### [Assigned task]
List all the bulleted statements that follow "In raising this issue, I confirm the following" in the bug report on ISDB subtitles below, keeping their wording and order.

[BUG] ISDB subtitles issues with encoding of special characters #438

Closed
opened 2026-01-29 16:43:56 +00:00 by claunia · 5 comments
Owner

Originally created by @jakubvojacek on GitHub (Aug 26, 2018).

CCExtractor version (using the --version parameter preferably) : e9d2a89768f10e6d269dcd0b9245895f3899a72d

In raising this issue, I confirm the following (please check boxes, eg [X] - and delete unchecked ones):

  • I have read and understood the contributors guide.
  • I have checked that the bug-fix I am reporting can be replicated, or that the feature I am suggesting isn't already present.
  • I have checked that the issue I'm posting isn't already reported.
  • I have checked that the issue I'm porting isn't already solved and no duplicates exist in closed issues and in opened issues
  • I have checked the pull requests tab for existing solutions/implementations to my issue/suggestion.

### [Source data]
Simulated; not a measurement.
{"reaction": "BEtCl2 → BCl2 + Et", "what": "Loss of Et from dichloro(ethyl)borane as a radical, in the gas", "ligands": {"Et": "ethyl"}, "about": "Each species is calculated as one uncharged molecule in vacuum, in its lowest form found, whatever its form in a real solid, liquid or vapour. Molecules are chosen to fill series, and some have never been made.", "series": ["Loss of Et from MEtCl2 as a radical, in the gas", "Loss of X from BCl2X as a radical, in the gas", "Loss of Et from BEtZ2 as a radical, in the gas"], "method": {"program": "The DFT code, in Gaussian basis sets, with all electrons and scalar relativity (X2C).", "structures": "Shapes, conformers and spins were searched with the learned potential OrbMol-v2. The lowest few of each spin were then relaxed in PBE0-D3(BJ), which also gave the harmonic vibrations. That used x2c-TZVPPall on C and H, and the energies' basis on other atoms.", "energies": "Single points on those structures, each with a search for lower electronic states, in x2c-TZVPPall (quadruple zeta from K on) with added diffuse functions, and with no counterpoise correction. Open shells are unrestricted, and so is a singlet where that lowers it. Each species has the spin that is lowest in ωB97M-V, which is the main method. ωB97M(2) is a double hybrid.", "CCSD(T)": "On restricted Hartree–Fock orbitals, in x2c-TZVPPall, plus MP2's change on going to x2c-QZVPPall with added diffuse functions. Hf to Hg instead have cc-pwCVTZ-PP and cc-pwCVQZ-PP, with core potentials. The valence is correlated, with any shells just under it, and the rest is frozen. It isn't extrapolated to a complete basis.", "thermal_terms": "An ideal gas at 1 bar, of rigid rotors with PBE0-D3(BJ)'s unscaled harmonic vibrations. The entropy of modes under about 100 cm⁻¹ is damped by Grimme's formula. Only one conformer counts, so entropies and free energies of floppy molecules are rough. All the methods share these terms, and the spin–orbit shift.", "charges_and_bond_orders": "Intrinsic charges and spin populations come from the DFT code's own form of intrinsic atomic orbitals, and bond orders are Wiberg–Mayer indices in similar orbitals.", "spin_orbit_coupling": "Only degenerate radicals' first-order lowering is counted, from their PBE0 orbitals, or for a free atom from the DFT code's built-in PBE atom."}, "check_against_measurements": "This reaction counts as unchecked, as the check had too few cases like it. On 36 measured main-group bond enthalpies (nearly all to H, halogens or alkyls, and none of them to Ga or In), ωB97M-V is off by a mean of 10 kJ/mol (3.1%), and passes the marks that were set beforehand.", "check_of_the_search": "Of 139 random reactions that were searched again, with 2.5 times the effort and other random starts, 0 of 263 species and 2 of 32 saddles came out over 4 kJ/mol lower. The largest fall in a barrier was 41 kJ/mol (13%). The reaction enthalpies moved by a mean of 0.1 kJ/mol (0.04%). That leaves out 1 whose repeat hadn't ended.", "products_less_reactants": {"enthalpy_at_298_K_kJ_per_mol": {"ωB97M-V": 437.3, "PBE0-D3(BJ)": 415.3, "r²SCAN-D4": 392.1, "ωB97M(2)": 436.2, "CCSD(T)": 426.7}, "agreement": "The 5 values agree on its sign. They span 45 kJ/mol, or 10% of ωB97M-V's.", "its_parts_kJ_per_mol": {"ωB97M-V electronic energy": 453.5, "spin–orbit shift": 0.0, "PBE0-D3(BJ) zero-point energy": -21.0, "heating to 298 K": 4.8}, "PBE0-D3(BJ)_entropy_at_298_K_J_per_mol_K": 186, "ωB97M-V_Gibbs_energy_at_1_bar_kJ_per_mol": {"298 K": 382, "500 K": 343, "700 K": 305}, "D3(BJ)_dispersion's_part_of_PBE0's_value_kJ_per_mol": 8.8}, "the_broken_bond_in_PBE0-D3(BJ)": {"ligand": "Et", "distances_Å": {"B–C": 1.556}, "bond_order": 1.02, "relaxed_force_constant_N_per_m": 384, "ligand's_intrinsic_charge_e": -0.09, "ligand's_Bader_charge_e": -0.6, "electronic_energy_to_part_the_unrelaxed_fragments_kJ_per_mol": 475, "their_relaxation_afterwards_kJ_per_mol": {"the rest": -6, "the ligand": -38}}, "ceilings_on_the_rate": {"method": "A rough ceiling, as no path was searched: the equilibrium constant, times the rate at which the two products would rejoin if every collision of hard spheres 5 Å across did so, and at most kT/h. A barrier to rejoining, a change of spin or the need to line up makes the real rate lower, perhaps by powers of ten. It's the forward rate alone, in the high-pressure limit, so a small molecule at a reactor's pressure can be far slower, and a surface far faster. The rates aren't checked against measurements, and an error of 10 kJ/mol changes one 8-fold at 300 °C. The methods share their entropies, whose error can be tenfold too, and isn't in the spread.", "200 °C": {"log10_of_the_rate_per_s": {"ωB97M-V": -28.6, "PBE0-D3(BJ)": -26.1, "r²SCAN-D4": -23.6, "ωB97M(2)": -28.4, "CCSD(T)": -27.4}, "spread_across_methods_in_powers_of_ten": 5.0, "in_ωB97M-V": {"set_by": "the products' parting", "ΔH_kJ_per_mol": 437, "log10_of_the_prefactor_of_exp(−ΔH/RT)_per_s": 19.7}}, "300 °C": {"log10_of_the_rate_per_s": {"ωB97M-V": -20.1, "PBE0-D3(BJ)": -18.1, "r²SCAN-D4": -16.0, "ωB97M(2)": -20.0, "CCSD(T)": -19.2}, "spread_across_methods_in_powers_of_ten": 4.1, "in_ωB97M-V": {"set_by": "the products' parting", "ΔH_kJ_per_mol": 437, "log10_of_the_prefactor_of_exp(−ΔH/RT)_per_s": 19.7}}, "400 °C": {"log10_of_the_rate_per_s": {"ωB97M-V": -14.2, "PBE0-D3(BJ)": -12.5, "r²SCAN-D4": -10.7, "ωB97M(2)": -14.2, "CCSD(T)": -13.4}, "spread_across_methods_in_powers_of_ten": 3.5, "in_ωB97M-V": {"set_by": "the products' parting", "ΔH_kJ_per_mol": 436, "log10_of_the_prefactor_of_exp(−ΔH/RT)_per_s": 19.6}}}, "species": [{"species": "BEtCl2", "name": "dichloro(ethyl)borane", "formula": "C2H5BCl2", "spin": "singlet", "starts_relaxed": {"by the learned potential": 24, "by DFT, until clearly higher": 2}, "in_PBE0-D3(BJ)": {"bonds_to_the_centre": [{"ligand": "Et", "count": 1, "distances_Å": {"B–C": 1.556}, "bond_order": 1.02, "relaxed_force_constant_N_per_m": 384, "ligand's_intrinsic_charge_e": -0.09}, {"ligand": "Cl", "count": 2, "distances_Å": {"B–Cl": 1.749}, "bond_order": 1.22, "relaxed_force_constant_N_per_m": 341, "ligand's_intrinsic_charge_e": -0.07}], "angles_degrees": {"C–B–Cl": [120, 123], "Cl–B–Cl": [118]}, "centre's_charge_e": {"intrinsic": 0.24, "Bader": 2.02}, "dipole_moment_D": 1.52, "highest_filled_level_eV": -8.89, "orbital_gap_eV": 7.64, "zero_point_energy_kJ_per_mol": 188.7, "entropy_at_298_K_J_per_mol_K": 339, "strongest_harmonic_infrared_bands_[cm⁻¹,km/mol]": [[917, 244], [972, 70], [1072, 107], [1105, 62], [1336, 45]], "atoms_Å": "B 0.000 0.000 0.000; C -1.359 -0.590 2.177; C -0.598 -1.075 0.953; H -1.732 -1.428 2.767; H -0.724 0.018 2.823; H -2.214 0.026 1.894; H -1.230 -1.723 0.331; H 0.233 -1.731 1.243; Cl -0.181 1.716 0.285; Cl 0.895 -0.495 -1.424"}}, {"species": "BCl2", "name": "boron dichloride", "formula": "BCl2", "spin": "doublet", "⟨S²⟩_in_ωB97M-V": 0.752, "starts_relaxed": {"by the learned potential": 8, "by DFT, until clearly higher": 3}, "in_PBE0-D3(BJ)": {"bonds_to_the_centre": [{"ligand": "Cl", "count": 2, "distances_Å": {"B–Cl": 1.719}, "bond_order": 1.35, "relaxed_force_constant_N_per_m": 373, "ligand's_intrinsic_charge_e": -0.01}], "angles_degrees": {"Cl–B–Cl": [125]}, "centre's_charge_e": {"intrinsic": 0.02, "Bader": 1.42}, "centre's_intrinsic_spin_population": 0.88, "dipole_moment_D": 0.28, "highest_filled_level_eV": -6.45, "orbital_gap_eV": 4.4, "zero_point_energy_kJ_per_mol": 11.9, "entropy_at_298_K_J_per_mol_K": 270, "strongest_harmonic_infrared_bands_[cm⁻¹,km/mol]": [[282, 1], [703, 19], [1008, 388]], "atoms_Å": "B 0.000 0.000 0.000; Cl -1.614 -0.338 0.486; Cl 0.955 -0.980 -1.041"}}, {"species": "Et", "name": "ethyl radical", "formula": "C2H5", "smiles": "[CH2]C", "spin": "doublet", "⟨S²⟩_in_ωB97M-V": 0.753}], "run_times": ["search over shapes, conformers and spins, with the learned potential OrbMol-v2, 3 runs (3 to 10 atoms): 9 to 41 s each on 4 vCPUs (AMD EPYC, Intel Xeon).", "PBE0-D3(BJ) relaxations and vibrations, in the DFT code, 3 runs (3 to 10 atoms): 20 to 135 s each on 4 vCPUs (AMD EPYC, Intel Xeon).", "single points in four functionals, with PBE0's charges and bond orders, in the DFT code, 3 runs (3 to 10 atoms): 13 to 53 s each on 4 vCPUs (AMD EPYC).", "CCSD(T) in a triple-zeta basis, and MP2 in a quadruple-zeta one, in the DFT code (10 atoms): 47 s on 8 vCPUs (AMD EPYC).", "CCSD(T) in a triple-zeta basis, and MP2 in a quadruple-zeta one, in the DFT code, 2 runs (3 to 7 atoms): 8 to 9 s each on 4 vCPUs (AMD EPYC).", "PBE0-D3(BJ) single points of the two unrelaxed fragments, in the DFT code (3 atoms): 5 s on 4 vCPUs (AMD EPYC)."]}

### [Result]
- I have read and understood the contributors guide.
- I have checked that the bug-fix I am reporting can be replicated, or that the feature I am suggesting isn't already present.
- I have checked that the issue I'm posting isn't already reported.
- I have checked that the issue I'm porting isn't already solved and no duplicates exist in closed issues and in opened issues
- I have checked the pull requests tab for existing solutions/implementations to my issue/suggestion.